Why Are So Many Chinese Billionaires Mysteriously Disappearing?

Internal politics and the murkiness of the Chinese economy are among the potential reasons.

June 19, 2017 9:29 am
Why Chinese Billionaires Are Mysteriously Going Missing
Wu Xiaohui, chairman and chief executive officer of Anbang Insurance Group Co., the latest Chinese billionaire to go missing in an apparent 'economic crimes' crackdown by the Chinese government. (Qilai Shen/Bloomberg via Getty Images)

Nearly two weeks ago, billionaire Wu Xiaohui, who built the Angbang Insurance Group empire, was detained by Chinese authorities for alleged economic crimes. He hasn’t been seen since.

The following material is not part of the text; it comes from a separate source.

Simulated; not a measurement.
{"material": "Sr on CdS(000-1)", "family": "semiconductors under one contact", "design": {"semiconductor": "CdS", "face": "(000-1)", "contact": "Sr"}, "name": "Sr on CdS(000-1)", "semiconductor": "CdS", "semiconductor_face": "(000-1)", "contact": "Sr", "contact_structure": "fcc", "contact_space_group": "Fm-3m", "spin": "none, so any magnetic order is left out", "terminating_element": null, "segregated_element": null, "method": "Periodic cells of alternating semiconductor and contact, each with two interfaces and its own orientation of the contact, which takes the strain. The learned potential PET-MAD chose each cell's endings and arrangement. Our DFT code then relaxed all but the semiconductor's middle in r²SCAN (PAW, 480 eV). A barrier joins r²SCAN's Fermi level to the bulk's HSE06 band edges through the electrostatic potential in that middle, with spin–orbit coupling in the valence edge. It is the named face's, and the interface energy is the mean of that face's and the opposite one's. The interface energy is against the bulk semiconductor and the strained contact, whose strain energy is the learned potential's, at the chemical potentials given, which are in the middle of any range that is left free, and against the pure element for any added atoms. That with no reservoir has each cell at the potentials that favour it least, of those that the two crystals allow. A relaxation has settled once its forces are under 0.12 eV/Å and the next step promises under 0.03 eV, or once they are under 0.35 eV/Å and two steps have gained under 0.03 eV.", "check_against_measurements": {"summary": "The calculated electron barriers were compared with 84 published values, for cleanly laid metals and a few silicides on 16 semiconductors, and their difference between two semiconductors under one contact was 0.42 eV off (root mean square), or 0.38 eV without two partly finished cases. Diamond, SiC, GaN and ZnO were then set aside, as their barriers had been 0.6 to 1.2 eV off in separate checks of changing the contact, and on the other eleven it was 0.30 eV off, against 0.58 eV for predicting none, with barriers that were 0.16 eV too low on average, and nearly 0.4 eV on ZnS, ZnTe and CdTe. The difference between two contacts on one III–V crystal was worse than predicting none, and so was that between two nitrides or other such compounds on Si or Ge. On Ge, counting a later comparison, six of the seven contacts that were calculated under 0.35 eV measure 0.49 to 0.60. The ordered alloys, InAs, GaSb, AlSb, AlP, BP, BAs, BeTe, CdSe, the polar faces of CdS, compound contacts on any of these but Si and Ge, hole barriers, interface energies and the effect of changing the face are unchecked.", "properties": {"electron barrier": {"bar": "missed, with an error in a change of 0.42 eV, against a bar of 0.40 and 1.50 for predicting no change, once two partly finished cases are counted", "least_change_taken_as_resolved": "0.45 eV"}}, "failed": {"a barrier's change between two contacts on one III–V crystal": "an error in a change of 0.22 eV, against a bar of 0.40 and 0.17 for predicting no change", "a barrier's change between two nitrides or other such compounds on Si or Ge": "an error in a change of 0.36 eV, against a bar of 0.40 and 0.26 for predicting no change"}}, "notes": ["on this polar face the barrier is rough, as the potential's slope in the semiconductor's middle is followed in a straight line to the face", "every interface is clean and at 0 K; the search lets the outer 3 to 4 Å of each crystal mix, which for a reactive metal can take up most or all of the contact, as that may be only 11 Å thick", "the search is short and can miss the lowest arrangement, and the barriers have no image lowering or band bending", "the k-mesh is shifted to leave out the zone's centre, so states at a band's very edge aren't sampled; a negative barrier means that the Fermi level lies in the band, and its size is rough", "VASP supplied the band edges' small steps from the k-mesh to the true extrema, and the spin–orbit shift", "the search could add or remove outer atoms, so the element that meets the contact needn't be the one that usually ends this face"], "caution": "Some of these results are doubtful; see the notes after them.", "electron_barrier_eV": -0.53, "hole_barrier_eV": 2.69, "hse06_band_gap_eV": 2.16, "interface_energy_J_per_m2": -4.73, "interface_energy_with_no_reservoir_J_per_m2": -3.87, "values_are": "means over the cells", "cells_without_a_result": 0, "barrier_standard_error_eV": 0.14, "barrier_standard_error_is": "from the 0.14 eV by which such a contact's cells usually scatter", "chemical_potentials_against_the_elements_eV": {"Cd": -0.81, "S": -0.81, "Sr": 0.0}, "cells": [{"contact_face": "(111)", "contact_strains_percent": [-3.3, -3.3], "area_angstrom2": 45.2, "formula": "Cd21S27Sr16", "electron_barrier_eV": -0.53, "hole_barrier_eV": 2.69, "interface_energy_J_per_m2": -4.73, "rough_electron_barrier_at_the_opposite_face_eV": 1.64, "k_mesh": [4, 4, 1], "largest_force_eV_per_angstrom": 0.097, "relaxation_settled": true, "thickest_mixed_layer_angstrom": 5.7, "contact_atoms": 16, "contact_atoms_over_3.6_angstrom_from_the_semiconductors": 3, "structure_from_the_learned_potential": {"lattice_angstrom": [[6.256, 3.612, 0.0], [-6.256, 3.612, 0.0], [3.303, 0.389, 42.19]], "species": ["S", "S", "S", "Sr", "Sr", "Sr", "S", "S", "Cd", "Cd", "Cd", "S", "S", "S", "Cd", "Cd", "Cd", "S", "S", "S", "Cd", "Cd", "Cd", "S", "S", "S", "Cd", "Cd", "Cd", "S", "S", "S", "Cd", "Cd", "Cd", "S", "S", "S", "Cd", "Cd", "Cd", "S", "S", "S", "Sr", "Cd", "Cd", "Cd", "S", "S", "Sr", "Sr", "Sr", "S", "S", "Sr", "Sr", "Sr", "Sr", "Sr", "Sr", "Sr", "Sr", "Sr"], "cartesian_positions_angstrom": [[-1.755, 6.228, -14.863], [-4.075, 2.277, -14.794], [-0.087, 2.587, -14.816], [0.031, 4.883, -12.762], [-2.017, 1.214, -12.764], [1.924, 1.115, -10.988], [-1.836, 3.526, -11.204], [2.132, 3.875, -11.213], [-0.659, 6.843, -9.77], [-1.988, 3.528, -8.617], [2.06, 3.742, -8.624], [-4.174, 4.818, -8.11], [4.28, 4.725, -7.996], [-0.025, 4.959, -7.996], [-4.17, 4.816, -5.5], [-2.085, 1.204, -5.5], [0.0, 4.816, -5.5], [-2.085, 3.612, -4.666], [0.0, 0.0, -4.666], [2.085, 3.612, -4.666], [-2.085, 3.612, -2.112], [0.0, 0.0, -2.112], [2.085, 3.612, -2.112], [-4.17, 4.816, -1.277], [-2.085, 1.204, -1.277], [0.0, 4.816, -1.277], [-4.17, 4.816, 1.277], [-2.085, 1.204, 1.277], [0.0, 4.816, 1.277], [-2.085, 3.612, 2.112], [0.0, 0.0, 2.112], [2.085, 3.612, 2.112], [-2.085, 3.612, 4.666], [0.0, 0.0, 4.666], [2.085, 3.612, 4.666], [-4.17, 4.816, 5.5], [-2.085, 1.204, 5.5], [0.0, 4.816, 5.5], [0.0, 4.873, 7.989], [4.116, 4.774, 7.989], [-4.101, 4.771, 8.037], [-2.014, 3.563, 8.866], [2.018, 3.603, 9.046], [-0.029, 0.054, 9.043], [-0.12, 2.47, 10.929], [-1.283, 6.062, 11.198], [2.41, 5.314, 11.186], [-2.887, 4.066, 12.328], [1.197, 3.899, 13.148], [-0.699, 0.624, 13.149], [3.288, 5.195, 14.646], [-0.775, 5.384, 14.64], [1.339, 1.631, 14.859], [1.3, 6.417, 16.589], [3.428, 2.877, 16.59], [5.5, 3.99, 18.374], [1.374, 4.069, 18.377], [-2.883, 4.069, 18.317], [-0.756, 2.872, 21.887], [1.319, 6.46, 22.008], [3.436, 2.841, 22.006], [-0.751, 5.288, 26.329], [1.312, 1.705, 25.665], [3.44, 5.279, 25.665]]}, "structure_relaxed_in_r2scan": {"lattice_angstrom": [[6.256, 3.612, 0.0], [-6.256, 3.612, 0.0], [3.288, 0.376, 42.184]], "species": ["S", "S", "S", "Sr", "Sr", "Sr", "S", "S", "Cd", "Cd", "Cd", "S", "S", "S", "Cd", "Cd", "Cd", "S", "S", "S", "Cd", "Cd", "Cd", "S", "S", "S", "Cd", "Cd", "Cd", "S", "S", "S", "Cd", "Cd", "Cd", "S", "S", "S", "Cd", "Cd", "Cd", "S", "S", "S", "Sr", "Cd", "Cd", "Cd", "S", "S", "Sr", "Sr", "Sr", "S", "S", "Sr", "Sr", "Sr", "Sr", "Sr", "Sr", "Sr", "Sr", "Sr"], "cartesian_positions_angstrom": [[-1.714, 6.244, -14.894], [-4.061, 2.244, -14.822], [-0.102, 2.601, -14.82], [0.029, 4.867, -12.778], [-2.031, 1.215, -12.775], [1.895, 1.102, -10.945], [-1.867, 3.551, -11.226], [2.134, 3.841, -11.23], [-0.696, 6.82, -9.778], [-1.988, 3.526, -8.646], [2.057, 3.743, -8.649], [-4.172, 4.819, -8.091], [4.274, 4.728, -7.997], [-0.025, 4.954, -7.996], [-4.17, 4.816, -5.5], [-2.085, 1.204, -5.5], [0.0, 4.816, -5.5], [-2.085, 3.612, -4.666], [0.0, 0.0, -4.666], [2.085, 3.612, -4.666], [-2.085, 3.612, -2.112], [0.0, 0.0, -2.112], [2.085, 3.612, -2.112], [-4.17, 4.816, -1.277], [-2.085, 1.204, -1.277], [0.0, 4.816, -1.277], [-4.17, 4.816, 1.277], [-2.085, 1.204, 1.277], [0.0, 4.816, 1.277], [-2.085, 3.612, 2.112], [0.0, 0.0, 2.112], [2.085, 3.612, 2.112], [-2.085, 3.612, 4.666], [0.0, 0.0, 4.666], [2.085, 3.612, 4.666], [-4.17, 4.816, 5.5], [-2.085, 1.204, 5.5], [0.0, 4.816, 5.5], [0.012, 4.878, 8.001], [4.116, 4.77, 8.001], [-4.128, 4.793, 8.045], [-2.023, 3.57, 8.787], [2.019, 3.598, 9.058], [-0.024, 0.065, 9.05], [-0.199, 2.525, 10.94], [-1.214, 5.974, 11.22], [2.478, 5.359, 11.199], [-2.917, 4.1, 12.546], [1.184, 3.89, 13.185], [-0.701, 0.638, 13.174], [3.281, 5.19, 14.667], [-0.765, 5.401, 14.674], [1.298, 1.657, 14.932], [1.3, 6.422, 16.653], [3.429, 2.9, 16.65], [5.505, 3.993, 18.432], [1.369, 4.07, 18.422], [-2.862, 4.064, 18.344], [-0.757, 2.848, 21.903], [1.322, 6.428, 22.048], [3.438, 2.806, 22.038], [-0.752, 5.282, 26.437], [1.318, 1.694, 25.654], [3.439, 5.256, 25.655]]}}], "notes_on_the_results": {"notes": ["in cell 1 the two interfaces together are rich in the semiconductor's anions, as the search could choose among a face's endings and add atoms; a real contact with fewer to draw on could have another barrier", "at electron barriers under 0.18 eV the Fermi level is inside r²SCAN's own conduction band, whose electrons may hold the barrier up", "in its cell the two crystals have mixed, so the interface isn't abrupt: the barrier there is that of the mixed layer found, and not of the contact's own crystal and face, and the interface energy includes the heat of that reaction, as far as this thin cell and short search let it go", "the search could add or remove atoms at the chemical potentials given, as if from a reservoir, and the interface energy includes what that gained; had the two crystals been their only source, with pure elements left over, the same cells would give −3.87 J/m², or less if those elements reacted in turn", "the calculated gap is 0.2 to 0.4 eV narrower than the measured one"]}, "run_times": ["structure search with the learned potential PET-MAD (64 atoms): 283 s on 16 vCPUs (AMD EPYC).", "r²SCAN relaxation in our DFT code (64 atoms): 100 s on 16 vCPUs (Intel Xeon).", "r²SCAN single point in our DFT code (64 atoms): 196 s on 16 vCPUs (AMD EPYC)."]}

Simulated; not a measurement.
{"material": "amorphous SiO₂/largely crystalline HfO₂ with an oxide layer of 50% Dy and 50% Ga", "family": "dipole layers between amorphous silica and largely crystalline hafnia", "design": {"dopant": "Ga", "codopant": "Dy", "share": 50}, "added_cations_1e14_per_cm2": {"Dy": 3.63, "Ga": 3.63}, "method": "Learned potentials made this structure. NEP89 quenched the two films, and PET-MAD relaxed them, and then, with every mass set to 25 u, melted the middle of the stack at 5000 K, held it at 3200 K for 4.5 ps, cooled it to 1400 K in 9 ps and then to 100 K, and relaxed it. r²SCAN in our DFT code at 500 eV (PAW, Γ point, dipole correction) then relaxed it for up to 12 steps, towards 0.12 eV/Å. Atoms tagged 0 stayed where the potentials put them, and those tagged 2 moved as one body. The undoped stacks' and crystalline oxides' values were calculated beforehand in our DFT code, with the same PAW files. A threshold shift is the vacuum step of a blank, which is the same stack with a layer of HfO₂, less this stack's. The learned potential is poor for open 4f shells, so it melted Y in place of Dy, and only the DFT relaxation tells the two apart. There Dy is trivalent, with its 4f electrons held in the core, so their levels are left out of the gap.", "check_against_measurements": "This method missed its check: for six elements, differences between mean shifts were 0.32 V off, where 0.25 was allowed and predicting no change gives 0.44. That supports a large change's direction, and not its size. The other quantities are unchecked. Measured with Dy alone, in other stacks: about −0.25 V from a 1 nm cap, of which an unknown share reached the interface (Van Elshocht et al., Journal of Vacuum Science and Technology B 27, 209, 2009). No measured shift was compared for Ga.", "limits": "There is no silicon channel, gate metal or fixed charge, and the layer was put at the interface by hand. The potentials have no explicit long-range electrostatics. PET-MAD's energies favour large dipoles more than r²SCAN's do, so it probably exaggerates differences between layers. The slab's free faces can set its gap. The melt's height is fixed by an assumed volume for each oxide, which the added thickness mostly repeats.", "note": "This is one small glass. Its step scatters from glass to glass by 0.6 to 1.2 V, depending on the layer, so only the mean of many is a prediction. A state's shares are as our DFT code divides it among the atoms, and another division would give other shares.", "caution": "Some of these results are doubtful; see the notes after them.", "zero_of_the_shifts": "The blank only adds HfO₂ to HfO₂, which should shift nothing, yet its vacuum step lies 0.26 ± 0.05 V from that of the stack with no layer, for an unknown cause. So the zero of these shifts is unsure by about that much, and those from the blank were mostly more negative than the measured ones. This layer's mean shift is negative from the blank and positive from the stack with no layer, so the calculation doesn't show which way it moves a threshold.", "threshold_shift_of_all_cells_V": {"mean": -0.204, "standard_error": 0.069, "cells": 127, "mean_from_the_stack_with_no_layer": 0.061}, "r2SCAN": {"vacuum_step_hafnia_less_silica_eV": -1.0, "slab_gap_eV": 3.917, "highest_filled_state_shares": {"O": 0.95, "Si": 0.0, "Hf": 0.02, "Dy": 0.02, "Ga": 0.01}, "lowest_empty_state_shares": {"O": 0.59, "Si": 0.06, "Hf": 0.13, "Dy": 0.03, "Ga": 0.2}, "threshold_shift_V": -0.414, "largest_force_left_eV_per_angstrom": 0.118, "dopants": {"Dy": {"effective_coordination_number": 4.88, "oxygen_bond_angstrom": 2.238, "share_of_its_oxygens_on_Si": 0.53, "share_of_its_oxygens_on_Hf": 0.59}, "Ga": {"effective_coordination_number": 4.11, "oxygen_bond_angstrom": 1.874, "share_of_its_oxygens_on_Si": 0.36, "share_of_its_oxygens_on_Hf": 0.71}}, "Si_O_Si_bridges": 42, "oxygens_on_one_Si": 12, "O_O_bonds": 0}, "structure_from_the_learned_potentials": {"cell_angstrom": [10.5, 10.5, 29.0], "elements": "O O O O O Si Si O Si Si Si O Si Si O O O Si O Si Si O O Si Si Si O O O O O Si O O O O O O O O Si O O O Si O O O O O O O O Si O O O Si Si O Si Si Si O Si O Si O O O O O Hf O O O Hf O Hf O O O O O O O Hf O O O Hf Hf O O O O Hf O O O O O O Hf Hf O Hf O Hf O O Hf O O Hf Hf O O Hf O Hf O Hf O Hf O Hf O O Hf O Hf O O Hf O O O O O O O Hf Hf O O Dy O O O O O O Ga Ga O Dy Dy Ga Ga O O Dy O", "tags": "10101100000011110010110100110001001100111010000101011100101101001011011021122222121211221221222121211111111222211122211221121112221212122121121111111111111111111111", "positions_angstrom": [[0.551, 7.295, 11.557], [6.463, 9.793, 5.407], [7.83, 5.437, 12.476], [7.145, 3.904, 5.788], [5.369, 5.729, 12.751], [9.326, 0.747, 9.184], [5.062, 9.721, 6.245], [4.737, 3.018, 6.331], [2.286, 0.317, 6.325], [1.471, 7.931, 7.594], [6.609, 5.971, 8.68], [3.157, 4.156, 8.061], [0.237, 6.531, 12.994], [8.921, 4.412, 11.962], [1.289, 8.037, 9.188], [1.481, 6.649, 13.976], [5.326, 6.929, 8.306], [5.747, 4.28, 6.523], [2.82, 10.378, 13.123], [3.699, 2.698, 7.521], [1.827, 7.337, 10.514], [5.654, 3.9, 14.762], [3.79, 0.089, 5.689], [5.611, 5.496, 14.375], [8.681, 3.822, 6.356], [6.807, 9.943, 8.674], [9.787, 10.054, 10.135], [6.939, 7.818, 12.127], [4.597, 8.189, 6.135], [6.177, 4.528, 8.074], [0.676, 4.201, 8.7], [4.012, 2.003, 10.331], [8.748, 3.639, 7.976], [8.982, 10.395, 5.468], [1.57, 3.915, 14.589], [6.58, 5.94, 10.284], [1.889, 9.407, 7.036], [8.011, 6.479, 7.96], [9.842, 2.152, 9.878], [7.668, 0.765, 9.106], [2.201, 4.347, 9.366], [4.516, 2.015, 8.74], [4.626, 1.316, 14.678], [9.978, 0.842, 7.684], [9.97, 1.032, 6.068], [5.452, 10.163, 7.784], [8.366, 7.775, 5.645], [2.727, 3.144, 10.383], [2.732, 6.909, 7.341], [2.86, 8.396, 11.217], [0.962, 0.732, 5.461], [3.284, 0.515, 10.595], [5.146, 2.177, 11.453], [3.435, 9.851, 11.703], [9.45, 2.54, 5.709], [2.49, 1.681, 7.198], [7.465, 10.355, 12.172], [7.912, 9.303, 5.986], [6.436, 9.268, 11.59], [6.439, 9.099, 9.985], [9.066, 6.73, 6.7], [6.606, 6.253, 11.847], [4.341, 6.862, 6.996], [4.889, 5.607, 6.091], [3.328, 0.326, 14.606], [9.337, 5.275, 6.018], [9.75, 3.622, 9.213], [4.974, 9.592, 12.137], [0.046, 7.358, 7.03], [2.305, 5.798, 10.17], [9.132, 4.566, 10.377], [7.828, 9.237, 7.62], [9.522, 9.44, 22.053], [10.15, 2.433, 19.914], [10.297, 7.458, 18.117], [0.134, 0.69, 21.774], [6.853, 7.689, 23.144], [5.702, 2.44, 23.583], [4.262, 2.438, 22.064], [2.894, 9.431, 23.526], [9.798, 9.322, 20.023], [0.449, 5.94, 23.589], [7.564, 1.028, 14.962], [5.702, 5.943, 23.583], [6.006, 8.905, 15.562], [6.126, 1.504, 17.328], [6.854, 4.19, 23.149], [2.892, 5.934, 23.537], [6.324, 9.572, 18.323], [0.135, 4.188, 21.777], [9.519, 2.44, 22.056], [0.819, 7.826, 19.717], [2.856, 0.688, 21.578], [5.382, 4.188, 21.767], [2.893, 2.43, 23.542], [3.446, 9.483, 15.601], [9.52, 5.94, 22.052], [2.1, 1.093, 15.376], [0.45, 2.437, 23.593], [1.562, 9.542, 18.921], [8.85, 0.331, 17.638], [0.868, 9.111, 16.131], [2.024, 6.24, 16.623], [4.902, 2.757, 16.319], [10.138, 0.552, 19.08], [1.926, 6.088, 19.408], [7.111, 10.27, 16.465], [5.383, 7.686, 21.758], [4.265, 5.936, 22.063], [2.859, 7.676, 21.578], [8.141, 2.444, 23.521], [8.865, 5.84, 18.122], [9.48, 7.458, 13.456], [5.284, 2.456, 19.945], [1.602, 7.685, 23.162], [1.6, 4.185, 23.169], [8.11, 4.19, 21.564], [4.462, 9.43, 19.947], [3.334, 5.344, 18.091], [8.109, 0.694, 21.564], [6.85, 0.69, 23.147], [9.869, 5.846, 19.961], [1.184, 3.13, 16.566], [8.141, 9.44, 23.514], [0.73, 4.215, 19.637], [3.2, 3.917, 16.358], [5.591, 7.831, 19.191], [2.857, 4.178, 21.585], [0.451, 9.438, 23.59], [4.266, 9.436, 22.055], [5.155, 4.225, 17.808], [1.602, 0.686, 23.165], [4.333, 7.363, 17.665], [0.138, 7.69, 21.768], [6.14, 4.226, 19.563], [5.702, 9.44, 23.576], [8.142, 5.944, 23.516], [3.711, 1.013, 17.766], [8.112, 7.688, 21.561], [7.835, 4.218, 18.654], [10.498, 4.332, 17.738], [5.38, 0.69, 21.762], [5.177, 0.647, 19.034], [2.222, 10.27, 17.189], [10.174, 2.481, 15.419], [10.351, 0.444, 13.354], [6.619, 1.77, 13.183], [8.568, 9.06, 15.535], [8.658, 2.95, 12.566], [4.763, 5.857, 19.82], [9.437, 6.342, 16.075], [4.248, 6.255, 15.008], [6.852, 6.305, 14.948], [4.568, 7.961, 15.918], [0.513, 7.344, 16.416], [2.32, 3.63, 18.635], [9.959, 0.282, 15.55], [9.541, 9.458, 12.143], [2.484, 5.441, 14.989], [8.325, 7.355, 14.985], [10.336, 4.947, 12.657], [0.863, 1.248, 17.546], [0.284, 2.597, 13.416], [7.227, 6.863, 18.634]]}, "structure_after_r2SCAN": {"cell_angstrom": [10.5, 10.5, 29.0], "elements": "O O O O O Si Si O Si Si Si O Si Si O O O Si O Si Si O O Si Si Si O O O O O Si O O O O O O O O Si O O O Si O O O O O O O O Si O O O Si Si O Si Si Si O Si O Si O O O O O Hf O O O Hf O Hf O O O O O O O Hf O O O Hf Hf O O O O Hf O O O O O O Hf Hf O Hf O Hf O O Hf O O Hf Hf O O Hf O Hf O Hf O Hf O Hf O O Hf O Hf O O Hf O O O O O O O Hf Hf O O Dy O O O O O O Ga Ga O Dy Dy Ga Ga O O Dy O", "tags": "10101100000011110010110100110001001100111010000101011100101101001011011021122222121211221221222121211111111222211122211221121112221212122121121111111111111111111111", "positions_angstrom": [[0.678, 7.236, 11.591], [6.463, 9.793, 5.407], [7.836, 5.452, 12.439], [7.145, 3.904, 5.788], [5.345, 5.496, 12.664], [9.327, 0.738, 9.181], [5.062, 9.721, 6.245], [4.737, 3.018, 6.331], [2.286, 0.317, 6.325], [1.471, 7.931, 7.594], [6.609, 5.971, 8.68], [3.157, 4.156, 8.061], [0.2, 6.448, 12.967], [8.88, 4.379, 11.937], [1.29, 7.999, 9.193], [1.32, 6.516, 14.11], [5.326, 6.929, 8.306], [5.747, 4.28, 6.523], [2.758, 10.215, 13.048], [3.699, 2.698, 7.521], [1.894, 7.291, 10.49], [5.655, 3.65, 14.634], [3.79, 0.089, 5.689], [5.575, 5.247, 14.288], [8.681, 3.822, 6.356], [6.807, 9.943, 8.674], [9.798, 10.015, 10.075], [6.745, 7.745, 12.161], [4.597, 8.189, 6.135], [6.177, 4.528, 8.074], [0.676, 4.201, 8.7], [3.968, 1.972, 10.313], [8.748, 3.639, 7.976], [8.982, 10.395, 5.468], [1.534, 3.702, 14.458], [6.58, 5.912, 10.268], [1.889, 9.407, 7.036], [8.011, 6.479, 7.96], [9.851, 2.139, 9.876], [7.666, 0.766, 9.102], [2.2, 4.318, 9.36], [4.516, 2.015, 8.74], [4.591, 1.129, 14.569], [9.978, 0.842, 7.684], [9.97, 1.032, 6.068], [5.452, 10.163, 7.784], [8.366, 7.775, 5.645], [2.69, 3.102, 10.359], [2.732, 6.909, 7.341], [2.991, 8.325, 11.119], [0.962, 0.732, 5.461], [3.229, 0.483, 10.537], [5.088, 2.138, 11.433], [3.442, 9.814, 11.63], [9.45, 2.54, 5.709], [2.49, 1.681, 7.198], [7.508, 10.258, 12.126], [7.912, 9.303, 5.986], [6.425, 9.221, 11.568], [6.466, 9.05, 9.961], [9.066, 6.73, 6.7], [6.547, 6.175, 11.834], [4.341, 6.862, 6.996], [4.889, 5.607, 6.091], [3.303, 0.134, 14.528], [9.337, 5.275, 6.018], [9.752, 3.609, 9.208], [4.993, 9.704, 12.075], [0.046, 7.358, 7.03], [2.36, 5.759, 10.15], [9.106, 4.544, 10.355], [7.828, 9.237, 7.62], [9.276, 9.198, 21.785], [10.035, 2.2, 19.705], [10.21, 7.168, 17.851], [-0.112, 0.448, 21.506], [6.607, 7.447, 22.876], [5.456, 2.198, 23.315], [4.016, 2.196, 21.796], [2.648, 9.189, 23.258], [9.618, 9.052, 19.77], [0.204, 5.698, 23.321], [7.503, 0.85, 14.866], [5.456, 5.701, 23.315], [6.062, 8.623, 15.424], [6.127, 1.232, 17.217], [6.608, 3.948, 22.881], [2.646, 5.692, 23.269], [6.349, 9.277, 18.218], [-0.111, 3.946, 21.509], [9.273, 2.198, 21.788], [0.644, 7.545, 19.49], [2.61, 0.446, 21.31], [5.136, 3.946, 21.5], [2.647, 2.188, 23.274], [3.486, 9.285, 15.494], [9.274, 5.698, 21.784], [2.086, 0.867, 15.333], [0.204, 2.195, 23.325], [1.457, 9.271, 18.808], [8.848, 0.104, 17.473], [0.92, 8.863, 16.029], [1.992, 5.959, 16.538], [4.903, 2.506, 16.239], [10.108, 0.306, 18.938], [1.8, 5.816, 19.244], [7.126, 10.052, 16.34], [5.137, 7.444, 21.49], [4.019, 5.694, 21.795], [2.614, 7.434, 21.31], [7.895, 2.202, 23.253], [8.796, 5.504, 17.834], [9.416, 7.376, 13.313], [5.32, 2.255, 19.731], [1.356, 7.443, 22.895], [1.354, 3.943, 22.901], [7.864, 3.948, 21.296], [4.329, 9.187, 19.693], [3.278, 5.108, 17.962], [7.864, 0.452, 21.296], [6.604, 0.448, 22.879], [9.712, 5.592, 19.712], [1.208, 2.863, 16.444], [7.895, 9.198, 23.246], [0.642, 3.986, 19.446], [3.194, 3.652, 16.194], [5.541, 7.565, 19.053], [2.611, 3.936, 21.317], [0.205, 9.196, 23.322], [4.021, 9.194, 21.787], [5.13, 4.022, 17.632], [1.356, 0.444, 22.897], [4.308, 7.134, 17.502], [-0.108, 7.448, 21.501], [6.172, 4.054, 19.345], [5.456, 9.198, 23.309], [7.896, 5.702, 23.248], [3.721, 0.797, 17.664], [7.866, 7.446, 21.294], [7.809, 3.847, 18.345], [10.444, 4.091, 17.545], [5.134, 0.448, 21.494], [5.212, 0.402, 18.921], [2.241, 10.008, 17.132], [10.15, 2.252, 15.341], [10.347, 0.322, 13.267], [6.546, 1.667, 13.147], [8.601, 8.875, 15.402], [8.562, 2.924, 12.529], [4.596, 5.62, 19.631], [9.374, 6.092, 15.815], [4.204, 6.015, 14.879], [6.799, 6.065, 14.885], [4.583, 7.738, 15.775], [0.494, 7.072, 16.155], [2.239, 3.365, 18.442], [10.029, 0.052, 15.47], [9.547, 9.36, 12.069], [2.463, 5.192, 14.906], [8.228, 7.196, 14.845], [10.319, 4.876, 12.602], [0.863, 0.972, 17.44], [0.157, 2.467, 13.336], [7.073, 6.361, 18.561]]}, "notes_on_the_results": {"known_limit": "Where our DFT code holds a lanthanide's 4f shell in the core, it uses pslibrary's PAW files with an added f projector. That projector was set by agreement with VASP, so a repeat in VASP isn't wholly independent. "}, "run_times": ["melt and quench of 2 cells with the learned potential PET-MAD, 64 runs (164 atoms): 2,379 to 7,115 s each on 4 vCPUs (AMD EPYC, Intel Xeon).", "r²SCAN relaxation in our DFT code, 128 runs (164 atoms): 133 to 1,207 s each on 16 vCPUs (AMD EPYC, Intel Xeon).", "HSE06 single point in our DFT code, 4 runs (164 atoms): 446 to 975 s each on 16 vCPUs (AMD EPYC, Intel Xeon)."]}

Per the Wall Street Journal, Wu’s disappearance is just one in a string of similar detainments; Tomorrow Group’s Xiao Jianhua has been missing since January, and Fosun Group’s Guo Guangchang vanished in late 2015, but resurfaced after helping in an investigation. The Los Angeles Times listed a number of others in a recent report.

Wu, it turns out, is married to the granddaughter of former Chinese leader Deng Xiaoping and was the money man behind a $2 billion purchase of New York’s Waldorf=Astoria hotel. (Last year, he also met and talked an investment deal with President Trump’s son-in-law and senior adviser Jared Kushner, but it ultimately led nowhere after ethics questions were raised.) Which raises the question: Are these business tycoons’ political connections what’s leading to their disappearances?

Little is known about how Wu’s business went from a small auto insurance company to one that was worth $300 billion, so whether it has connections to the Chinese government is unknown. Another issue that has plagued international dealmakers and regulators; it is unclear where many Chinese billionaires’ money actually comes from. That murkiness led Angbang to abruptly abandon a massive $14 billion bid to buy the Starwood hotel group in 2016.

This is all part of a broader investigation by the Chinese government into “funding for the firm’s acquisitions overseas, possible market manipulation by insurers, and the aforementioned (and undefined) “economic crimes,’” per Bloomberg.